To get a better idea of the problem, I have a couple questions.

First, you mention that you’re calling TearOff “so that any replicated client instances get destroyed,” but I don’t believe torn off actors should get automatically destroyed on the client (in fact, there’s an open issue for this happening in certain situations). Are you manually destroying these actors on the client after they are torn off, or are you using a custom NetDriver class that overrides ShouldClientDestroyTearOffActors?

Next, when you start replicating the actor again, you said you’re setting bTearOff to true before calling BeginReplication. Just to double check, did you mean that bTearOff is set back to false when restarting replication?

Thanks,

Alex

Thanks for your quick reply.

  • We are manually calling Destroy() on those replicated actors in TornOff(). We might want to do some custom logic on them in the future.
  • TearOff() sets bTearOff to true and dirties it. We weren’t sure if BeginReplication() automatically sets it back to false, so we call bTearOff = false right before BeginReplication(). I will check if BeginReplication() already sets it to false!

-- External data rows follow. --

First-principles data

GeSi2O6 (C2/c, no. 15) by r2SCAN → mean atomic volume 14.5 Å³ per atom
TaCl3Br (Immm, no. 71), Se substitutional on Br, 1/8 substitution by optB86b-vdW → computed highest occupied to lowest unoccupied eigenvalue gap 0.462 eV
La6PtSe3S2 (P-1, no. 2), neutral Pt antisite on the S site, pure-element reservoirs, 36-atom supercell by r²SCAN+SOC (remark: doubtful: it includes the strain energy of another functional's geometry) → E_form 2.77 eV
Ca5Pb3 (P6_3/mcm, no. 193), (10-11) surface plane, thickness t = 13.0 Å by r2SCAN → work function φ 2.76 eV
TiPtCuAl (F-43m, no. 216) by r²SCAN+SOC → DOS near EF (about ±0.2 eV) 0.358 states/eV per atom, Fermi velocity averaged over the Fermi surface 2.545 10⁵ m/s
BaSrAgSbO6 (I-4, no. 82) by r2SCAN (remark: doubtful) → average electron effective mass 1.90 m_0
ScGeTe3, Se substituting for Te (next to 3 Ge and 3 Sc) in a sheet, 1 in 12 by r2SCAN → DOS near EF (about ±0.4 eV) 0.404 states/eV per atom
IrBiSe (P21/c) by PBEsol → mean atomic volume 21.8 Å³ per atom
Pb2MgGeSe3S (Pmm2, no. 25) by HSE06 → excess enthalpy over a mechanical mixture of Pmm2 Pb2MgGeS4 and Pmm2 Pb2MgGeSe4 7.001 meV atom⁻¹
HfTiMoPd (P4mm, no. 99), (110) surface plane, thickness t = 6.8 Å by r²SCAN+rVV10 → work function φ 4.33 eV
MoSi2 (Pnma, no. 62), (001) surface plane, thickness t = 8.4 Å by TASK → DOS near EF (about ±0.2 eV) 0.189 states/eV per atom
Y6NiSi2 (P-62m) by HSE06 → mean atomic volume 24.9 Å³ per atom
Au6CuIn3 (R-3, no. 148), Pd substitutional on Au (next to 5 Au, 1 Cu and 5 In), 1/24 substitution by HSE06 → DOS near EF (about ±0.4 eV) 0.271 states/eV per atom
ordered In0.5Ga0.5Te (P3m1, no. 156) by rev-vdW-DF2 → mean atomic volume 33.4 Å³ per atom
ZrAuGa (P6_3mc, no. 186), (11-20) surface plane, thickness t = 8.7 Å by r2SCAN → work function φ 4.54 eV
Zr4AuIn3 (P4/mmm, no. 123) by HSE06 → DOS near EF (about ±0.2 eV) 0.505 states/eV per atom
BiGaO3 (Pcca), (001) surface, 5.0 Å film by vdW-DF → ionization potential (IP) 4.97 eV
CsAuH3 (I4/mmm, no. 139) by PBEsol → C13 12.62 GPa, C33 24.62 GPa, C44 10.26 GPa, Poisson's ratio (Voigt–Reuss–Hill average) 0.283, speed of sound (longitudinal, polycrystalline) 2.037 km/s, aggregate shear-wave velocity VS 1.120 km/s
RbEuS2 (R-3m, no. 166) by PBEsol+SOC → DOS near EF (about ±0.2 eV) 1.037 states/eV per atom, largest local spin magnetic moment μ_spin 6.157 μB, maximum absolute site-resolved orbital moment m_orb 0.849 μB
CuAu-type NbIr, Mo substitutional on Ir, 1/16 substitution by r2SCAN (remark: doubtful) → substitution energy E_sub 1.88 eV
NbMo5Pt2 (P-4m2, no. 115), neutral Pt vacancy, pure-element reservoirs, 32-atom supercell by PBEsol → E_form 3.72 eV
In8P3As4Sb (R3m, no. 160), neutral P vacancy (site 1 of 3), 48 atoms per supercell by r2SCAN (remark: doubtful) → total spin magnetic moment of the cell 0.000 μB, largest local spin magnetic moment μ_spin 0.000 μB
Ba2AuIn4Ge3 (C222, no. 21), Sb substitutional on Ge (4-fold site), 1/9 substitution by HSE06 → DOS near EF (about ±0.4 eV) 0.325 states/eV per atom
Pd8SbTe2 (C2/m, no. 12) by r2SCAN → shortest interatomic contact 2.618 Å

The issue we were running into is that Projectile actors (whose replicated copies had been torn off) are re-used before their tear off was complete. We have a `bool HasPendingReplication(AActor& Instance)` check that disqualifies a pooled actor from reuse, but that logic only works for traditional non-Iris replication and we are running into the ensure() in FReplicationWriter::MarkObjectDirty().

Hence we are interested in what an appropriate check for Iris would be, and if there are other traps with our approach.

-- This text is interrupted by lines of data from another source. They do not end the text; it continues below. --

hexagonal Dy8MnGa3 (space group P63mc)
functional: PBE
formation energy: -0.31 eV/atom

BaSrF4 (space group P4/nmm), +1% biaxial strain in the (001) plane
functional: RPBE
calculated band gap: 7.13 eV

tetragonal ThTc2Si2 (space group I4/mmm), (001) in-plane biaxial strain of -1.6%
functional: optB86b-vdW
volume: 17.5 Å³/atom

rhombohedral PbTiSb2 (space group R3m), [0001] axis strained uniaxially by -2.4%
functional: PBE
volume: 36.4 Å³/atom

It looks like bTearOff is not returned to true on the owning server by BeginReplication and stays true. We also no longer get fresh replicated actors on the clients if we BeginReplication() without reverting bTearOff to false first.

[Image Removed]

Hi,

Thank you for the additional information! After discussing this with the team, I believe we’d recommend a different approach to this sort of pooling.

It is important to note that TearOff is not intended to be reversible. While setting bTearOff back to false and calling BeginReplication is working for your project, this is not a supported operation, and you may run into unexpected behavior and issues when doing do.

Iris does include functionality for starting and stopping replication for an object, but there is not any way for the server to know when the object is no longer “active” for a client after it has stopped.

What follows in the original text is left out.